Although it was reported Khamenei, the highest authority in the Islamic Republic, supported the negotiations, he never publicly endorsed the agreement, which had brought by a decade-long standoff. Following the deal, he said there would be no more talks between the US and Iran, but he did not outright ban negotiations.
"Negotiations with the United States open gates to their economic, cultural, political and security influence. Even during the nuclear negotiations they tried to harm our national interests," Khamenei was quoted as saying on his website. "Our negotiators were vigilant but the Americans took advantage of a few chances."
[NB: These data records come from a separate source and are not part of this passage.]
Surrogate-model predictions for real and hypothetical materials (not simulated directly)

We ran ML-r2SCAN+rVV10 on amorphous In54Sn29Ga17 oxide (remark: a learned potential made the glass) and found that its mean bond length is 2.09 Å.
When amorphous Mg47In30Zn23 oxide is calculated with ML-r2SCAN+rVV10 (remark: a learned potential made the glass), the mean bond length is 2.06 Å.
When amorphous Ni0.6Si0.4 (mass density 2.407 g cm⁻³) is calculated with ML-r2SCAN+rVV10 (remark: a learned potential made the glass), the mean bond length is 2.22 Å.
When amorphous Zr60N40 at 2.952 g/cm³ is calculated with ML-r2SCAN+rVV10 (remark: a learned potential made the glass), the mean bond length is 2.31 Å.
We ran ML-r2SCAN+rVV10 on amorphous Ga64Ti36 oxide (remark: a learned potential made the glass) and found that its mean bond length is 1.91 Å.
We ran ML-r2SCAN+rVV10 on amorphous La0.58Lu0.42OxNy (N/(N+O) = 0.13) (remark: a learned potential made the glass) and found that its mean bond length is 2.37 Å.
When amorphous Zr76Y24 oxynitride with 50% N is calculated with ML-r2SCAN+rVV10 (remark: a learned potential made the glass), the mean bond length is 2.20 Å.
We ran ML-r2SCAN+rVV10 on amorphous SiO2-CaO-B2O3-TiO2 (15 mol% CaO, 11.8 mol% TiO2 and 7 mol% B2O3, balance SiO2) (remark: a learned potential made the glass) and found that its mean bond length is 1.79 Å.
We ran ML-r2SCAN+rVV10 on amorphous TiO2-MgO-SnO2 (34 mol% MgO and 7 mol% SnO2, balance TiO2) (remark: a learned potential made the glass) and found that its mean bond length is 1.99 Å.
When amorphous B2O3-TiO2 (43.9 mol% B2O3, balance TiO2) is calculated with ML-r2SCAN+rVV10 (remark: a learned potential made the glass), the mean bond length is 1.66 Å.
When amorphous Ge40S52Se8 is calculated with ML-r2SCAN+rVV10 (remark: a learned potential made the glass), the mean bond length is 2.29 Å.
We ran ML-r2SCAN+rVV10 on amorphous La59N33Si8 (mass density 2.116 g cm⁻³) (remark: a learned potential made the glass) and found that its mean bond length is 2.64 Å.
When amorphous La36Ti34Zr17Si13 oxide is calculated with ML-r2SCAN+rVV10 (remark: a learned potential made the glass), the mean bond length is 2.20 Å.
We ran ML-r2SCAN on Co75Zr14Fe7C4 glass (remark: a learned potential made the glass) and found that its mean bond length is 2.59 Å.
When amorphous Ta67Al33 oxide is calculated with ML-r2SCAN+rVV10 (remark: a learned potential made the glass), the mean bond length is 1.91 Å.
When amorphous HfO2-Ta2O5-ZrO2-SiO2 (16.1 mol% ZrO2, 14.9 mol% Ta2O5 and 5.7 mol% SiO2, balance HfO2) is calculated with ML-r2SCAN+rVV10 (remark: a learned potential made the glass), the mean bond length is 2.06 Å.
When amorphous Se59Sn22Si19 is calculated with ML-r2SCAN+rVV10 (remark: a learned potential made the glass), the mean bond length is 2.51 Å.
When amorphous N73Ti16Ni11 is calculated with ML-r2SCAN (remark: a learned potential made the glass), the mean bond length is 2.14 Å.
When amorphous Zn65In23Si12 oxide is calculated with ML-r2SCAN+rVV10 (remark: a learned potential made the glass), the mean bond length is 1.99 Å.
We ran ML-r2SCAN+rVV10 on amorphous Bi66Mg23O11 (mass density 2.454 g cm⁻³) (remark: a learned potential made the glass) and found that its mean bond length is 2.53 Å.
We ran ML-r2SCAN on Zr52Ta17Si17P14 glass (remark: a learned potential made the glass) and found that its mean bond length is 3.01 Å.
When amorphous SnO2-GeO2-Al2O3 (18.4 mol% GeO2 and 8.1 mol% Al2O3, balance SnO2) is calculated with ML-r2SCAN+rVV10 (remark: a learned potential made the glass), the mean bond length is 2.00 Å.
When amorphous B0.59H0.24N0.14C0.03 (mass density 1.741 g cm⁻³) is calculated with ML-r2SCAN+rVV10 (remark: a learned potential made the glass), the mean bond length is 1.69 Å.
We ran ML-r2SCAN+rVV10 on amorphous Se34Ge22Te22S22 (remark: a learned potential made the glass) and found that its mean bond length is 2.40 Å.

Within ML-r²SCAN+rVV10, Ba8Sc2Te7Se3O [P-4] (at 300 K) is found to have a lattice thermal diffusivity of 0.8 mm²/s.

Surrogate-model predictions:

At the ML-r2SCAN+rVV10 level, Ba4BiSbO (I4mm) shows an isochoric specific heat at 298 K of 0.189 J/(g K).
At the ML-r2SCAN level, rhombohedral SrGa2Sb2O7 (R32) shows an isochoric specific heat at 298 K of 0.398 J/(g K).
At the ML-r2SCAN+rVV10 level, triclinic Ga2MoS4 (P-1) shows an isochoric specific heat at 298 K of 0.421 J/(g K).
At the ML-r2SCAN+U level, tetragonal Rb14Ba7MgCo8F47 (I-42d) shows an isochoric specific heat at 298 K of 0.492 J/(g K).
According to ML-r2SCAN, monoclinic NaHoW2O8 (P2/c) has an isochoric specific heat at 298 K of 0.328 J/(g K).
At the ML-r2SCAN level, monoclinic neodymium niobate (NdNbO4) (P2/c) shows an isochoric specific heat at 298 K of 0.387 J/(g K).
At the ML-r2SCAN+rVV10 level, Hg6Te4SeS (P-1) shows an isochoric specific heat at 298 K of 0.159 J/(g K).
At the ML-r2SCAN level, tetragonal AgCuCdSiSe4 (I-4) shows an isochoric specific heat at 298 K of 0.298 J/(g K).
According to ML-r2SCAN, Pd2Tm2O7 (P4/mcc) has an isochoric specific heat at 298 K of 0.312 J/(g K).
At the ML-r2SCAN level, tetragonal Cu2RhSn (P4/mmm) shows an isochoric specific heat at 298 K of 0.274 J/(g K).
According to ML-r2SCAN, Y2B3O8 (C2/m) has an isochoric specific heat at 298 K of 0.602 J/(g K).
At the ML-r2SCAN+rVV10 level, Mn2SeO7 (P-1) shows an isochoric specific heat at 298 K of 0.584 J/(g K).
At the ML-r2SCAN level, hexagonal Au3Cl4 (P6_3/m) shows an isochoric specific heat at 298 K of 0.224 J/(g K).
According to ML-r2SCAN, Be4B6O12S (P21/c) has an isochoric specific heat at 298 K of 0.842 J/(g K).
At the ML-r2SCAN level, monoclinic BaCoTeO5 (C2/c) shows an isochoric specific heat at 298 K of 0.384 J/(g K).
At the ML-r2SCAN level, AlVO4 (P3121) shows an isochoric specific heat at 298 K of 0.722 J/(g K).
At the ML-r2SCAN level, orthorhombic Ga5Se5H (Pmn2_1) shows an isochoric specific heat at 298 K of 0.327 J/(g K).
At the ML-r2SCAN level, orthorhombic BaCuScTeFe2 (Cmcm) shows an isochoric specific heat at 298 K of 0.297 J/(g K).
At the ML-r2SCAN level, monoclinic Sc4SeS5 (C2/m) shows an isochoric specific heat at 298 K of 0.543 J/(g K).
According to ML-r2SCAN, Cu4Ga (C222) has an isochoric specific heat at 298 K of 0.366 J/(g K).
At the ML-r2SCAN level, tetragonal YTaSi2O8 (I-4m2) shows an isochoric specific heat at 298 K of 0.442 J/(g K).
According to ML-r2SCAN, rhombohedral GeInPSe (R3m) has an isochoric specific heat at 298 K of 0.312 J/(g K).
At the ML-r2SCAN level, ErWB4 (Pbam) shows an isochoric specific heat at 298 K of 0.252 J/(g K).
At the ML-r2SCAN level, monoclinic TaTi5N5 (C2/m) shows an isochoric specific heat at 298 K of 0.424 J/(g K).
At the ML-r2SCAN level, hexagonal Ba5Mg4 (P6_3/mcm) shows an isochoric specific heat at 298 K of 0.285 J/(g K).
According to ML-r2SCAN+U, orthorhombic ZnCoPtO4 (Imma) has an isochoric specific heat at 298 K of 0.351 J/(g K).
At the ML-r2SCAN level, cubic Ti4Ta3N (Pm-3m) shows an isochoric specific heat at 298 K of 0.240 J/(g K).
According to ML-r2SCAN+U, MgMoO3 (C2221) has an isochoric specific heat at 298 K of 0.555 J/(g K).
According to ML-r2SCAN+rVV10, monoclinic Ti3Nb9Se16S8 (P2/m) has an isochoric specific heat at 298 K of 0.331 J/(g K).
According to ML-r2SCAN+rVV10, trigonal Y2Sn2SeLa3 (P3m1) has an isochoric specific heat at 298 K of 0.216 J/(g K).
According to ML-r2SCAN, ScFeRu2 (C2/m) has an isochoric specific heat at 298 K of 0.307 J/(g K).
According to ML-r2SCAN, rhombohedral SrHf4(PO4)6 (R-3) has an isochoric specific heat at 298 K of 0.419 J/(g K).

His decision will certainly impede the country's moderate President Hassan Rouhani's' hopes of ending Iran's decade-long diplomatic and economic isolation.
Rouhani has been very public about wanting to hold talks with the US on how to solve the Syrian conflict, in which they both back opposing sides.
Russia, a top ally of Syrian President Bashar al-Assad, has been conducting air strikes against Islamic State (Isis) targets in Syria and is allied with both Iraq and Iran. US President Barack Obama criticised the Russian bombing campaign in Syria, declaring it was driving moderate opposition underground and "only strengthening" IS.